**EXCERPT**.
18. The EP of a good is the weighted average of its demand and supply price. Most projects will have no effect upon the price level of either outputs or inputs. The supply of output will be fully incremental when the demand for project output is price elastic. In this case, the demand weight is 1.0 and the EP is the demand price. Similarly, where the demand for project output is inelastic, the supply of output will be nonincremental, the demand weight is zero, and the EP is the supply price (see Table 7).

19. Similar arguments apply to additional project inputs. Where supply of an input is price elastic, the supply weight is one and the EP is the supply price. Where supply of an input is price inelastic, the supply weight is zero and the EP is the demand price.

20. However, if a project is large or if demand for output or supply of inputs is not perfectly elastic, then the EP of project items needs to be calculated in a way that allows for changes in price between the without and the with project cases. For a large project, the extra supply of output may cause a reduction in price. The with project price can be calculated using elasticity estimates for the elasticity of supply of other producers when the price falls, and the elasticity of demand for other purchasers as the price falls. If the elasticity of supply is large relative to the elasticity of demand, then the weight on the with project supply price will be large (approaching 1.0 for the import substitute case). If the elasticity of demand is large relative to the elasticity of supply, the weight on the demand price will be large (approaching 1.0 where supply is fixed).

21. A large project may create additional demand for an input that affects the market for that input in two ways: producers may increase supplies as a response to the increase in price; some consumers may reduce their purchases as a result of the increase in price. The new price of the input will depend on the relative elasticities of supply and demand. If the elasticity of supply is large relative to the elasticity of demand, the EP of the input tends toward its supply price. If the elasticity of demand is high relative to that of supply, the EP tends toward its demand price.

**DIRECTIONS FOR THIS TASK**.
Using the text on the EP of project outputs and inputs, give brief answers to these questions.
(a) What is the EP of a good the weighted average of?
(b) What is the supply weight where supply of an input is price inelastic?
(c) According to the paragraph that begins "A large project may create additional demand for an input", what may producers do as a response to the increase in price?

**RECORDS PROVIDED**.
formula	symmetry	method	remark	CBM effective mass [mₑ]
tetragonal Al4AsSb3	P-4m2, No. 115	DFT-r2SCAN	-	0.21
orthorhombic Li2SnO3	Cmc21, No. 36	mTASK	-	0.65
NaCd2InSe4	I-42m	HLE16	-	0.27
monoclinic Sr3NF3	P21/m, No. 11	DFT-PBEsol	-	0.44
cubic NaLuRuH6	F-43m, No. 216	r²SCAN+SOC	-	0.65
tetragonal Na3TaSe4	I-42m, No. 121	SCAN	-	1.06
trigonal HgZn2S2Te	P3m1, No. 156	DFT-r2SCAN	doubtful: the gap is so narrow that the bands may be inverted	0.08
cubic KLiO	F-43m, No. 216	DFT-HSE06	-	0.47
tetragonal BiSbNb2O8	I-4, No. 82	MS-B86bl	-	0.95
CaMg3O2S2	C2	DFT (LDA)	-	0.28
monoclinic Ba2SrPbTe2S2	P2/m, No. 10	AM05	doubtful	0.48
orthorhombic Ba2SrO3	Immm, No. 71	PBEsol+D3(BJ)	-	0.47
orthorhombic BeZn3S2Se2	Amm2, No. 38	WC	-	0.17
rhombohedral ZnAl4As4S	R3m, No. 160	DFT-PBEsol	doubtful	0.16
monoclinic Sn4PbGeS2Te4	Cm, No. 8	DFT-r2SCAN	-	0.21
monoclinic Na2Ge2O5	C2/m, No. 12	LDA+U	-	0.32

**SOLUTION FOR THIS PROBLEM**.
(a) It is the weighted average of the good's demand and supply price.
(b) The supply weight is zero.
(c) They may increase supplies.